**Exercise prompt:** List every kind of mustard that the text about The Hotdogger specifically names, in the order in which they appear.

━━━━━ Excerpt provided

Good dogs
The Hotdogger
So up front, right off the bat, full disclosure: I love The Hotdogger. It was the place of many seminal college moments packed with crude penis jokes and Nalgene bottles of vodka.
If you’ve never been, The Hotdogger is the tiny restaurant packed into what probably used to be the broom closet for the neighboring Sophia’s Thai Kitchen. It opened up in 1982 and was purchased by new owners, Cheryl and Ivan Franks, in 1994 (and, yes, their last name really is Franks).
The humble hut can seat three inside, though there are two tables set up outside as well. Customers are expected to bus their own trays. Filthy humor and bad puns are mandatory.
Look closer, past the slightly dingy floor and canine memorabilia, and you’ll find that this is not your typical schlong shack. All the hot dogs are sourced from Fairfield’s Schwarz Fine Sausage and use American beef. The rolls are baked daily from Davis’ Village Bakery, one of the best bakeries in all of Northern California. Produce is sourced from local farmers markets whenever possible, so gone are the tasteless tomatoes that fast-food joints normally use, replaced with burgundy-skinned beauties.
There are more mustard choices here than there are houses on Davis’ Frat Row; no matter what mood you’re in, there’s a mustard to match it. Feeling jaunty? The garlic-and-onion mustard is for you! Your twee personality beginning to annoy even you? A savage Düsseldorf mustard with a horseradish kick will take things down a notch. Pissed at an ex because he’s dating someone else already? Burn the world away with the intestine-scalding jalapeño mustard.

━━━━━━━━━━
━━━━━ Information shown

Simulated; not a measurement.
{"formula": "FeBPO4(OH)2", "space_group": "P3_221", "property": "band gap", "method": {"name": "HSE06, without phonons or spin–orbit coupling", "program": "dft", "known_error": "In our tests on 44 magnetic insulators of 3d metals, HSE06 missed the measured gap, mostly an edge of absorption, by 0.7 eV on average, and was usually too wide."}, "notes": ["The least direct gap is taken within one spin.", "Excitations within a partly filled d shell can absorb light far below this gap.", "The remaining notes are on the crystal's structure and ground state.", "r²SCAN+U can choose the wrong magnetic order, or give one to a crystal that really has none."], "caution": "The crystal's structure or ground state is in some doubt; see the notes after the results.", "structure": {"cell": {"a": 7.498, "c": 12.875}, "sites": [["Fe", "3a", 0.1383, 0, "2/3"], ["Fe", "3b", 0.2373, 0, "1/6"], ["H", "6c", 0.1153, 0.6414, 0.6664], ["H", "6c", 0.2678, 0.5683, 0.9225], ["B", "6c", 0.2597, 0.5712, 0.4577], ["P", "6c", 0.0656, 0.3199, 0.0965], ["O", "6c", 0.0313, 0.2221, 0.6667], ["O", "6c", 0.077, 0.475, 0.5261], ["O", "6c", 0.0923, 0.8844, 0.5129], ["O", "6c", 0.1709, 0.7512, 0.7171], ["O", "6c", 0.2158, 0.5522, 0.852], ["O", "6c", 0.2504, 0.7342, 0.394]], "relaxed_in": "r²SCAN+U (U = 2.5 eV on Fe)", "starting_structure": "a calculated one from the Materials Project"}, "values": {"band_gap_eV": 4.01, "gap_type": "indirect", "valence_top_at": "L", "conduction_bottom_at": "Γ", "least_direct_gap_eV": 4.05, "least_direct_gap_at": "A", "sizes_of_the_largest_moments_within_atomic_spheres_μB": {"Fe": 3.51}}, "ground_state": {"method": "r²SCAN+U", "program": "dft", "energy_above_hull_meV_per_atom": 0, "band_gap_eV": 3.32, "magnetic_order": "ferromagnetic", "kind_of_order_is_decided_in_this_method": false}, "notes_on_the_results": {"notes": ["Both edges belong to the minority spin.", "The remaining notes are on the crystal's structure and ground state.", "The magnetic order is undecided, since the lowest states are too close to rank with confidence."]}, "run_times": {"this_property": ["HSE06 single point with band energies (66 atoms, 9 k-points, bands at 4 k-points, spin-polarised): 2.6 min on 32 vCPUs (Intel Xeon)."]}}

━━━━━━━━━━

**Task solution:**
- Garlic-and-onion mustard
- Düsseldorf mustard with a horseradish kick
- Jalapeño mustard